Madeline Ryan Smith, who received about 30% of the votes last fall as a Democratic Party challenger to Republican State Rep. Butch Parrish, said that citizens who want realistic solutions to gun violence should speak up to Parrish, Rep. Lehman Franklin, Gov. Brian Kemp and other lawmakers.

"Arming every teacher in Georgia is not realistic, and it's not safe, and that's just a fact," she said. "So if we want to have realistic solutions, then constituents like us need to be part of the conversation."

More policing?

McCall said she had seen a lot of calls for more policing and that people should be careful what they ask for.

"Statistically, more policing really just creates more criminals, because that just means they're going to police your community harder," she said.

Dr.

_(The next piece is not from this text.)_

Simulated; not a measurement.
{"material": "amorphous SiO₂", "defect": "interstitial H", "method": "These results are calculated by density functional theory, in the hybrid HSE06 unless a key names another functional. The film is modelled by 6 periodic cells, with no surface, which were chosen from 12 for a low energy, a wide gap and few dangling bonds. First the learned potential PET-MAD-S 1.6 quenched them from the melt at about 80 K/ps, with springs to keep hot anions from pairing. r²SCAN then aged each by keeping whichever of over 100 local disturbances lowered it, and r²SCAN+rVV10 relaxed it to zero stress. Plain r²SCAN then relaxed its atoms once more. Each site is a random hollow of a cell. The film only relaxes about the defect, and isn't melted or annealed with it, so an impurity that was there during growth may be bonded otherwise. The search can move the defect by a bond or more, and to another place at each charge. Our plane-wave PAW DFT code relaxed each charge at fixed volume and spin, first in r²SCAN (500 eV) from distorted starts and from the neighbouring charges' structures, and then in HSE06 (450 eV) from the best of those, at the k-point (¼, ¼, ¼), with Γ too for the band edges. Spin–orbit coupling and zero-point motion are left out. Charged cells have Kumagai and Oba's correction, and vertical levels that of Gake et al., both in our own code, with the film's dielectric constants from perturbation theory in r²SCAN, at Γ in one to three of its cells.", "known_error": "In our tests, mostly on vacancies, H and main-group guests in oxides and nitrides, a site's thermodynamic level in HSE06 moved by 0.05 eV in VASP at the same structures (root mean square), by 0.2 in a cell four times as large, and by 0.2 with 60% more starts, which moved a mean of six sites by 0.1. Most hardly moved, and a few by 1 eV or more. Those starts moved HSE06's vertical levels by 0.4 eV, and formation energies in both HSE06 and r²SCAN by 0.2, apart from two sites in Si₃N₄. Where we compared them, HSE06's gaps of such cells lay from about 1.5 eV under measured ones (SiO₂ and AlN) to about 1 over (Nb₂O₅), so whether a level near an edge is in a real film's gap isn't settled.", "check_against_measurements": "In HSE06, eleven vertical levels in amorphous oxides were 0.9 eV from measured absorption, photoemission and detrapping energies (root mean square), which misses our bar of 0.6, though an absorption also has the attraction that these leave out. The error in a change was 1.2 eV, against 2.1 for predicting none. HSE06's thermodynamic levels in two silicate glasses failed against redox potentials in melts: under 80% of pairs were in order, and changes were worse than predicting none. A melt compensates each charge and these cells don't, and the errors follow the defect's charge, by about 1 eV for each unit.", "warnings": ["Some of these results are doubtful; see the notes after them."], "definitions": "A level is the Fermi level at which two relaxed charges are equal in energy, whatever barrier lies between them. A vertical level keeps the atoms of its first charge, and has no attraction between electron and hole. Each method's edges are its own highest filled and lowest empty levels of the same cell with nothing added. They can be tail states, and they and the film's own traps can lie on the miscoordinated atoms that a fast quench leaves. U is the level at which a charge gains an electron less that at which it loses one. It is given only at sites where every carrier is on or beside the defect, so its mean needn't be the difference of the mean levels. A carrier counts as spread if under about half of it lies in a sphere of 15 atoms' volume. So small a cell can't hold a shallow, hydrogen-like state. A state with no unpaired electron is spin-restricted. Each method has its own state of each charge, which is the lowest that it found, except that one with a spread carrier has to be 0.7 eV lower to count, and one with a carrier trapped elsewhere 0.5 eV. Charges that weren't tried can be lower, as the film itself can trap further carriers. A bond is any contact within 0.45 Å of the covalent radii's sum that no third atom bridges at over 80°. Formation energies have the Fermi level at the method's own valence edge, and exchange atoms with H₂ molecules. They leave out what the glass itself gained, where undoing the defect shows a gain. An atom's spin or share is that in its Voronoi cell.", "charges_tried": ["+1", "0", "−1"], "site": "6 of 12", "place_angstrom": [6.43, 7.51, 8.96], "the_host_cells_atoms_by_number_of_bonds_in_r2scan": {"O": {"2": 72}, "Si": {"4": 36}}, "structure_before_relaxing_made_from_the_r2scan_host": {"lattice_angstrom": [[11.895, -0.315, -0.535], [-0.315, 11.763, -0.245], [-0.535, -0.245, 11.568]], "positions_angstrom": {"O1": [7.01, 2.31, 7.44], "O2": [3.79, 7.68, 5.48], "O3": [6.27, 6.72, 5.61], "O4": [5.13, 6.77, 0.76], "O5": [3.93, 9.84, 2.13], "O6": [6.2, 2.15, 0.77], "O7": [4.77, 0.91, 2.58], "O8": [8.99, 0.63, 6.83], "O9": [10.83, 5.07, 5.82], "O10": [11.4, 1.51, 8.77], "O11": [4.18, 3.23, 3.4], "O12": [0.66, 2.2, 5.0], "O13": [10.05, 10.08, 6.47], "O14": [0.04, 6.63, 8.41], "O15": [2.13, 10.5, 0.28], "O16": [8.41, 5.44, 6.81], "O17": [2.08, 1.24, 6.97], "O18": [3.14, 10.77, 6.29], "O19": [2.69, 3.73, 0.5], "O20": [10.22, 3.77, 8.01], "O21": [8.09, 3.7, -0.16], "O22": [11.34, 9.87, 0.41], "O23": [8.19, 1.07, -0.55], "O24": [7.39, 6.51, 1.95], "O25": [7.14, 1.1, 5.07], "O26": [2.71, 5.65, 10.67], "O27": [1.07, 5.8, 0.58], "O28": [11.13, 7.71, 5.82], "O29": [10.66, 0.18, 4.89], "O30": [2.34, 1.82, 2.39], "O31": [4.39, 5.68, 4.0], "O32": [10.57, 6.44, 10.13], "O33": [2.72, 7.92, 7.86], "O34": [10.15, 0.17, 10.63], "O35": [3.76, 1.35, 0.21], "O36": [8.92, 3.07, 5.81], "O37": [5.31, 3.92, 5.64], "O38": [3.78, 5.61, 7.1], "O39": [8.96, 4.37, 2.26], "O40": [5.44, 11.28, 0.52], "O41": [9.53, -0.34, 1.28], "O42": [0.64, 4.11, 9.96], "O43": [2.88, 8.02, 0.55], "O44": [6.59, 4.36, 3.34], "O45": [10.07, 8.13, 8.19], "O46": [5.7, 10.63, 5.77], "O47": [10.46, 4.79, 0.2], "O48": [4.04, 7.93, 10.1], "O49": [5.84, 2.22, 9.77], "O50": [2.49, 10.02, 9.41], "O51": [0.55, 3.34, 7.46], "O52": [8.44, 6.0, 4.28], "O53": [2.68, 3.6, 5.96], "O54": [6.37, 9.0, 1.28], "O55": [4.45, 3.1, 7.88], "O56": [3.46, 1.0, 4.77], "O57": [0.42, 8.62, 10.13], "O58": [10.0, 2.28, 0.91], "O59": [5.52, 7.82, 3.32], "O60": [1.1, 1.72, 0.12], "O61": [11.25, 7.17, 1.14], "O62": [8.12, 10.59, 4.76], "O63": [6.15, 10.86, 3.13], "O64": [8.51, 7.96, 6.07], "O65": [1.36, 9.08, 2.39], "O66": [5.13, 0.51, 7.88], "O67": [4.7, 9.65, 8.07], "O68": [0.16, 11.23, 9.79], "O69": [-0.16, 0.5, 3.05], "O70": [0.94, 11.39, 4.85], "O71": [10.65, 9.41, 2.6], "O72": [1.41, 6.48, 6.14], "Si73": [6.69, 2.12, 11.11], "Si74": [2.58, 0.16, 5.86], "Si75": [11.22, 7.31, 8.96], "Si76": [-0.22, 8.99, 2.05], "Si77": [2.59, 9.38, 1.37], "Si78": [11.45, 6.03, 0.0], "Si79": [4.05, 4.07, 6.67], "Si80": [5.48, 10.26, 1.8], "Si81": [9.93, 8.48, 6.62], "Si82": [5.12, 0.99, 1.01], "Si83": [1.14, 10.05, 10.3], "Si84": [6.65, 11.24, 4.6], "Si85": [9.39, 3.79, 0.82], "Si86": [8.01, 1.81, 6.27], "Si87": [10.57, 10.74, 1.59], "Si88": [7.88, 6.53, 5.71], "Si89": [9.61, 0.86, 0.18], "Si90": [4.62, 10.83, 6.95], "Si91": [1.51, 4.69, 11.2], "Si92": [9.32, 11.23, 5.64], "Si93": [5.01, 7.03, 4.63], "Si94": [6.11, 7.49, 1.82], "Si95": [2.91, 6.91, 6.63], "Si96": [7.85, 5.31, 2.94], "Si97": [2.47, 2.16, 0.8], "Si98": [-0.25, 3.35, 8.85], "Si99": [0.13, 0.71, 4.62], "Si100": [1.46, 2.62, 6.36], "Si101": [9.59, 4.33, 6.61], "Si102": [5.17, 4.27, 4.07], "Si103": [5.61, 2.02, 8.21], "Si104": [-0.3, 0.79, 10.53], "Si105": [3.52, 8.88, 8.88], "Si106": [3.64, 1.73, 3.36], "Si107": [3.45, 6.96, 11.27], "Si108": [-0.07, 6.61, 6.78], "H109": [6.43, 7.51, 8.96]}}, "gap_in_hse06_ev": 7.48, "gap_in_r2scan_ev": 6.37, "levels": [{"charges": "+1/0", "above_valence_edge_in_hse06_ev": 4.81, "below_conduction_edge_in_hse06_ev": 2.67, "above_valence_edge_in_r2scan_ev": 3.78, "notes_on_hse06": ["Here a carrier lies mainly on the film's atoms beyond the defect's first neighbours at charge 0, in a trap that the film has anyway or that the defect made."]}, {"charges": "0/−1", "above_valence_edge_in_hse06_ev": 3.84, "below_conduction_edge_in_hse06_ev": 3.64, "above_valence_edge_in_r2scan_ev": 3.03, "notes_on_hse06": ["Here a carrier lies mainly on the film's atoms beyond the defect's first neighbours at charge 0, in a trap that the film has anyway or that the defect made."]}, {"charges": "+1/−1", "above_valence_edge_in_hse06_ev": 4.33, "below_conduction_edge_in_hse06_ev": 3.15, "above_valence_edge_in_r2scan_ev": 3.41}], "states_in_hse06": [{"charge": "+1", "unpaired_electrons": 0, "carriers": "on or beside the defect", "lowest_of_the_charges_tried_at_fermi_levels": "below 4.33 eV", "formation_energy_in_hse06_ev": -3.07, "formation_energy_in_r2scan_ev": -2.13, "correction_included_in_hse06_ev": 0.46, "bonds_of_the_added_H": "O at 1.02 Å", "unpaired_electrons_tried_in_either_method": [0], "starts": {"HSE06": 2, "r²SCAN": 25}, "largest_force_ev_per_angstrom": 0.042, "relaxed_positions_of_atoms_that_moved_over_0.15_angstrom": {"O15": [1.89, 10.47, 0.28], "O22": [11.43, 9.92, 0.51], "H109": [11.8, 10.0, 11.73]}}, {"charge": "0", "unpaired_electrons": 1, "carriers": "some trapped elsewhere in the film", "formation_energy_in_hse06_ev": 1.75, "formation_energy_in_r2scan_ev": 1.65, "bonds_of_the_added_H": "O at 0.96 Å", "atoms_with_most_spin": [{"atom": "Si76", "spin": 0.72, "from_the_added_atom_angstrom": 3.3, "bonds": "O at 1.62, O at 1.64, O at 1.65 Å"}], "other_minima": [{"uncorrected_energy_over_this_in_hse06_ev": 0.57, "unpaired_electrons": 1, "carriers": "on or beside the defect"}, {"uncorrected_energy_over_this_in_hse06_ev": 1.0, "unpaired_electrons": 1}], "unpaired_electrons_tried_in_either_method": [1], "starts": {"HSE06": 3, "r²SCAN": 29}, "largest_force_ev_per_angstrom": 0.011, "relaxed_positions_of_atoms_that_moved_over_0.15_angstrom": {"O1": [6.9, 2.45, 7.38], "O8": [8.75, 0.62, 7.06], "O10": [11.5, 1.53, 8.65], "O12": [0.51, 2.2, 5.11], "O13": [9.68, 9.99, 6.92], "O19": [2.87, 3.68, 0.41], "O22": [11.74, 11.05, 0.47], "O27": [1.19, 5.65, 0.69], "O28": [11.01, 7.79, 6.03], "O29": [10.83, 0.12, 5.63], "O32": [10.71, 6.36, 10.33], "O34": [10.09, 0.35, 10.42], "O41": [9.57, -0.44, 1.05], "O45": [9.87, 7.88, 8.39], "O47": [10.57, 4.67, 0.31], "O51": [0.62, 3.48, 7.47], "O60": [1.15, 1.83, -0.02], "O61": [11.43, 6.95, 1.38], "O64": [8.37, 7.86, 6.17], "O69": [-0.78, 0.44, 3.58], "O71": [10.66, 9.33, 2.13], "O72": [1.31, 6.6, 6.16], "Si75": [11.18, 7.23, 9.08], "Si76": [-0.05, 8.53, 2.84], "Si78": [11.58, 5.9, 0.17], "Si81": [9.73, 8.39, 6.86], "Si92": [9.21, 11.21, 6.0], "Si99": [-0.05, 0.67, 4.96], "H109": [12.14, 10.64, 12.2]}}, {"charge": "−1", "unpaired_electrons": 0, "lowest_of_the_charges_tried_at_fermi_levels": "above 4.33 eV", "formation_energy_in_hse06_ev": 5.59, "formation_energy_in_r2scan_ev": 4.68, "correction_included_in_hse06_ev": 0.33, "bonds_of_the_added_H": "Si at 1.47 Å", "other_minima": [{"uncorrected_energy_over_this_in_hse06_ev": 1.71, "unpaired_electrons": 0, "carriers": "some trapped elsewhere in the film"}], "unpaired_electrons_tried_in_either_method": [0], "starts": {"HSE06": 2, "r²SCAN": 21}, "largest_force_ev_per_angstrom": 0.022, "relaxed_positions_of_atoms_that_moved_over_0.15_angstrom": {"O3": [6.29, 6.9, 5.59], "O4": [5.4, 6.59, 0.19], "O5": [3.71, 9.7, 2.46], "O6": [6.23, 1.74, 0.67], "O7": [4.87, 1.18, 2.71], "O8": [9.1, 0.73, 6.82], "O11": [4.09, 3.58, 3.37], "O13": [10.02, 10.12, 6.64], "O15": [2.12, 10.33, 0.36], "O18": [3.32, 10.93, 6.15], "O19": [2.79, 3.67, 0.34], "O21": [8.0, 3.57, 0.02], "O23": [8.29, 1.03, -0.67], "O24": [7.42, 6.35, 1.84], "O27": [1.02, 5.65, 0.58], "O29": [10.89, 0.08, 5.02], "O30": [2.39, 1.98, 2.42], "O31": [4.77, 6.1, 3.63], "O33": [2.63, 8.12, 7.71], "O35": [3.76, 1.15, 0.35], "O37": [5.14, 4.31, 5.57], "O38": [3.64, 5.71, 7.25], "O40": [5.2, 10.93, 0.95], "O43": [3.13, 7.92, 0.62], "O46": [5.93, 10.74, 5.94], "O47": [10.41, 4.64, 0.16], "O48": [3.95, 7.93, 9.92], "O51": [0.4, 3.23, 7.41], "O53": [2.59, 3.7, 6.07], "O54": [6.27, 8.78, 1.38], "O55": [4.54, 3.23, 7.82], "O56": [3.52, 1.35, 4.83], "O59": [5.53, 8.66, 3.71], "O61": [11.11, 7.02, 1.1], "O62": [8.25, 10.68, 4.76], "O65": [1.27, 8.78, 2.31], "O70": [1.16, 11.46, 4.68], "Si74": [2.71, 0.31, 5.77], "Si76": [-0.31, 8.83, 2.01], "Si77": [2.59, 9.2, 1.45], "Si78": [11.4, 5.88, -0.02], "Si79": [3.98, 4.23, 6.69], "Si80": [5.38, 9.79, 2.34], "Si82": [5.11, 0.7, 1.2], "Si90": [4.72, 10.95, 6.97], "Si93": [5.11, 7.41, 4.55], "Si94": [6.72, 7.36, 0.78], "Si102": [5.17, 4.58, 3.97], "Si106": [3.7, 2.02, 3.37], "Si107": [3.51, 6.91, 11.11], "H109": [7.16, 7.34, 11.27]}}], "notes_on_the_results": {"warnings": ["HSE06 often shares a hole between two O in silica, as at five of our six sites of Al there, where spin resonance finds it on one."]}}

Akiv Dawson, assistant professor in the Criminal Justice and Criminology Department at Georgia Southern, said she was shocked when she heard about the deadly shooting involving teenagers.

"But I think I hear that story so often that maybe it didn't shock my conscience in the way that it should, because it's not just here in Bulloch County. It's all over Georgia. It's all over the United States," Dawson said. "We do have a gun problem."

She agreed to some extent with McCall's previous statement.

"You can go to more policing, and it's going to create some collateral outcomes," Dawson said. "But what it's not going to do is address whatever the root problem is that's leading to the youth homicide problem: access to guns; I saw earlier you were talking about poverty, unemployment."

Also asked to speak, Renata Newbill-Jallow, chief public defender in the Ogeechee Judicial Circuit, noted that the circuit was the last in Georgia to obtain a juvenile court judge, around 2015. Until then, the four counties had juvenile cases tried by their regular adult-court judges and prosecutors.

Now the circuit has a juvenile court judge, and most criminal cases involving defendants ages 13–16 in Georgia are tried in juvenile court. However, the 14-year-old charged in the Jan. 14 shooting will automatically be tried as an adult because murder and aggravated assault are two of the seven violent crimes handled this way under Georgia law, said Newbill-Jallow.

In some cases, defense attorneys can get the case "kicked down" to juvenile court, but this is rare. She also spoke of efforts in the Georgia Legislature, which have not succeeded so far, to have the cases assigned first to juvenile courts unless prosecutors successfully petition to move them to adult court, as is done in some states, and to raise the top age for juvenile detention to 17. 

"It's not the lawyer, it's the people that we elected" who make these decisions, she said.

MLK service
Tajmina Chavers, far right, Gwendolyn Yarborough and Brittney Burke work assembly-line-style to prepare school backpacks at Restoring the Breach for the Martin Luther King Jr. Day of Service project on Monday, Jan. 20, 2025. (SCOTT BRYANT/staff)

Job creation

Saturday's participants also linked the youth and justice topics to poverty and economic development.

City Manager Charles Penny announced that Anna Chafin from RISE, the Regional Industry Support Enterprise, was scheduled to speak Tuesday, Jan. 21, during the mayor and council's 3:30 p.m. work session and briefly at the start of the 5:30 p.m. council regular meeting. He said she would talk about job opportunities being created by Hyundai Motorgroup Metaplant and its supplier industries in the region.

"We're talking about over 16,000 jobs that are going to be available to people who don't have that college degree….," Penny said. "We still want people to go to college, but kids can come out of high school today and come out with a job making almost $60,000 a year."